What is Dark Academia?
Dark Academia is both a genre and an aesthetic, focusing on higher education, the arts, elite schools with imposing architecture and classical languages. In fashion, it adopts from the outfits worn in Ivy league schools, as well as the fashion of the 1940s. It is a melancholic genre, finding beauty in moody architecture and dark poetry.
Our picks

The Secret History, by Donna Tartt
Often credited as the book that sparked the birth of Dark Academia as a literary genre, this book focuses on a group of elite students, who explore new and sometimes darker ways of thinking, until it one day, changes their lives forever.
Don't be fooled by the number of pages, this book is a pageturner indeed, with compelling but dramatic characters, who think too much and feel too little.
Throughout the entire novel, a sense of doom creeps up on the reader, until the inevitable finally happens.
Buy this book: https://amzn.to/3ukY89A

If We Were Villains, by M.L.Rio
Often said to be the 'literary offspring' of The Secret History, If We Were Villains opens with Oliver having just served ten years in jail - for a murder he may or may not have committed. He tells his tale of a group of drama students at an elite arts college and the death of one of them when the natural order within the student group is is disturbed.
The book is filled with tragedy and betrayal, as unforgiving as the Shakesperian dramas it oozes with.
Perhaps more accessible than The Secret History, but equally dark.
Buy this book: https://amzn.to/3XPAgZl

Babel, by R.F. Kuang
Dark Academia is sometimes accused of romanticizing (white) entitlement and elitism, but if there's one book in the genre that addresses all of these topics, it's Babel.
We follow the inner struggle of a poor orphan, Robin, who is given the chance to study and enroll at the prestigious Royal Institute of Translation, or Babel.
But can you change these elite institutions from within?
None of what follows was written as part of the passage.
0.3511, 0.8104], ["O", 0.5716, 0.8922, 0.6875], ["O", 0.8675, 0.8042, 0.5852], ["O", 0.1646, 0.2682, 0.6166], ["Hf", 0.0198, 0.4126, 0.916], ["O", 0.1887, 0.9068, 0.7947], ["Hf", 0.6959, 0.2096, 0.7616], ["O", 0.4469, 0.5413, 0.6695], ["O", 0.7831, 0.3082, 0.7196], ["O", 0.4938, 0.2549, 0.863], ["Hf", 0.5495, 0.9128, 0.7538], ["O", 0.6063, 0.0485, 0.8849], ["O", 0.9769, 0.518, 0.4845], ["O", 0.3417, 0.4415, 0.8608], ["Al", 0.1981, 0.9459, 0.6762], ["O", 0.2104, 0.8175, 0.7111], ["O", 0.2966, 0.6698, 0.8248], ["Al", 0.6529, 0.8672, 0.6389], ["O", 0.3023, 0.3739, 0.7703], ["O", 0.5528, 0.5085, 0.4831], ["O", 0.8548, 0.9527, 0.8271], ["O", 0.5837, 0.4646, 0.8049], ["O", 0.2437, 0.7842, 0.9022], ["O", 0.0696, 0.2873, 0.7535], ["O", 0.7438, 0.5498, 0.5491], ["Hf", 0.6941, 0.9126, 0.8475], ["Hf", 0.2961, 0.7513, 0.7641], ["O", 0.8976, 0.4011, 0.9803], ["Hf", 0.002, 0.8905, 0.7941], ["O", 0.9094, 0.6435, 0.6653], ["O", 0.3775, 0.3841, 0.9844], ["O", 0.5918, 0.0426, 0.8046], ["O", 0.9608, 0.5427, 0.5814], ["Al", 0.6013, 0.5758, 0.6647], ["Hf", 0.889, 0.4334, 0.5298], ["O", 0.7332, 0.2852, 0.8996], ["O", 0.2289, 0.3676, 0.6961], ["O", 0.6723, 0.8062, 0.7904], ["Al", 0.2247, 0.5365, 0.8441], ["O", 0.2957, 0.8336, 0.5581], ["O", 0.0039, 0.766, 0.8526], ["O", 0.2361, 0.5855, 0.7344], ["O", 0.8386, 0.8921, 0.9845], ["Hf", 0.1058, 0.4559, 0.6054], ["O", 0.3569, 0.0011, 0.8636], ["Hf", 0.3762, 0.8156, 0.8612], ["O", 0.0513, 0.7107, 0.775], ["Al", 0.4851, 0.0968, 0.8462], ["Al", 0.2547, 0.0387, 0.8192], ["O", 0.8105, 0.2725, 0.8101], ["Hf", 0.6336, 0.6245, 0.7744], ["Hf", 0.9721, 0.602, 0.8221], ["O", 0.7484, 0.5816, 0.9606], ["O", 0.5513, 0.7803, 0.8698], ["Hf", 0.9932, 0.2135, 0.8051], ["O", 0.7991, 0.5776, 0.8043], ["O", 0.7071, 0.0477, 0.7316], ["O", 0.3171, 0.1096, 0.563], ["O", 0.2421, 0.6699, 0.483], ["O", 0.191, 0.2167, 0.4898], ["O", 0.0018, 0.7567, 0.9453], ["O", 0.513, 0.2399, 0.9491], ["Hf", 0.0568, 0.6855, 0.703], ["O", 0.3679, 0.3707, 0.4594], ["O", 0.1255, 0.6023, 0.9852], ["Hf", 0.4157, 0.9654, 0.5588], ["O", 0.364, 0.8593, 0.4525], ["O", 0.0342, 0.0543, 0.5662], ["O", 0.1065, 0.5706, 0.8827], ["O", 0.6159, 0.525, 0.8866], ["O", 0.9667, 0.1044, 0.6628], ["O", 0.2054, 0.433, 0.9419], ["Hf", 0.1511, 0.1854, 0.554], ["Hf", 0.0898, 0.24, 0.6752], ["O", 0.7926, 0.9454, 0.6496], ["O", 0.8752, 0.8717, 0.4548], ["O", 0.1117, 0.4811, 0.8075], ["O", 0.7909, 0.3027, 0.4964], ["O", 0.6507, 0.7087, 0.6328], ["O", 0.4101, 0.8743, 0.7975], ["O", 0.4388, 0.213, 0.6737], ["O", 0.108, 0.0903, 0.8375], ["O", 0.525, 0.2653, 0.7579], ["O", 0.9668, 0.9977, 0.9098], ["O", 0.0027, 0.5168, 0.7298], ["Al", 0.6232, 0.6144, 0.5166], ["O", 0.0294, 0.2875, 0.8716], ["Hf", 0.3494, 0.2128, 0.7286], ["Hf", 0.8725, 0.0061, 0.7071], ["Hf", 0.3667, 0.3356, 0.9158], ["O", 0.8802, 0.3793, 0.4251], ["O", 0.0679, 0.8795, 0.65], ["O", 0.0301, 0.2431, 0.9537], ["Hf", 0.6478, 0.6756, 0.9182], ["Al", 0.0977, 0.7302, 0.8989], ["O", 0.3538, 0.1555, 0.8009], ["Al", 0.1505, 0.4371, 0.7511], ["O", 0.1618, 0.5796, 0.6554], ["O", 0.4982, 0.6767, 0.5443], ["O", 0.0314, 0.3366, 0.5532]]}, "definitions": "The barrier for holes is the channel's valence edge less the insulator's, and that for electrons is the insulator's conduction edge less the channel's. By our own rule, the glass's valence edge passes over one filled level for every 20 anions, which in oxides usually puts it 0.2 to 0.7 eV under the highest, and with nitrogen can put it further. Its conduction edge passes over up to as many empty levels that are spread over fewer than ten atoms.", "run_times": ["r²SCAN and HSE06 on the channel's crystal in our DFT code (8 atoms): 26 s on 16 vCPUs (Intel Xeon).", "melt, quench and vibrations of the glass with PET-MAD, 6 runs (114 atoms): 2,317 to 2,909 s each on 4 vCPUs (AMD EPYC).", "r²SCAN relaxation of the glass in our DFT code, 6 runs (114 atoms): 196 to 564 s each on 16 vCPUs (AMD EPYC, Intel Xeon).", "levels of the glass in our DFT code, once with HSE06 and twice with dielectric-dependent PBE0, 6 runs (114 atoms): 466 to 752 s each on 16 vCPUs (AMD EPYC).", "melt and quench of the insulator on the channel with PET-MAD, 10 runs (218 atoms): 1,031 to 1,303 s each on 16 vCPUs (AMD EPYC).", "r²SCAN relaxation of the stack in our DFT code, 10 runs (218 atoms): 141 to 292 s each on 16 vCPUs (AMD EPYC, Intel Xeon)."]}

Are you willing to sacrifice your newly acquired status and entitlement to change the system for others?
An intelligent, well-crafted masterpiece!
Buy this book: https://amzn.to/3iwfH41

Ninth House, by Leigh Bardugo
While most readers will know Leigh Bardugo from her YA 'Grishaverse' , the Ninth House does not pull it punches.
This dark fantasy tale that does not shy away from violence, comes with a list of trigger warnings.
We follow Alex, a petty criminal school dropout, who is offered a second chance at one of the most prestigious universities. But why? And what do her mysterious benefactors want from her?
An adult read that grabs the reader by the throat.
Buy this book: https://amzn.to/3uCusoR

Frankenstein, by Mary Shelley
Not all Dark Academia books have to be recent ones. Many of the 'classics' such as Bram Stoker's Dracula or Wilde's The Picture of Dorian Gray find their way onto the Dark Academia shelves.
Our favorite however has to be May Shelley's Frankenstein. Not only is it one of the best known horror works of all times, but it is also a disturbing study of the human psyche.
Try to find the original 1818 text, oozing with hard-hitting political and social issues, brought by an intelligent and strong female voice.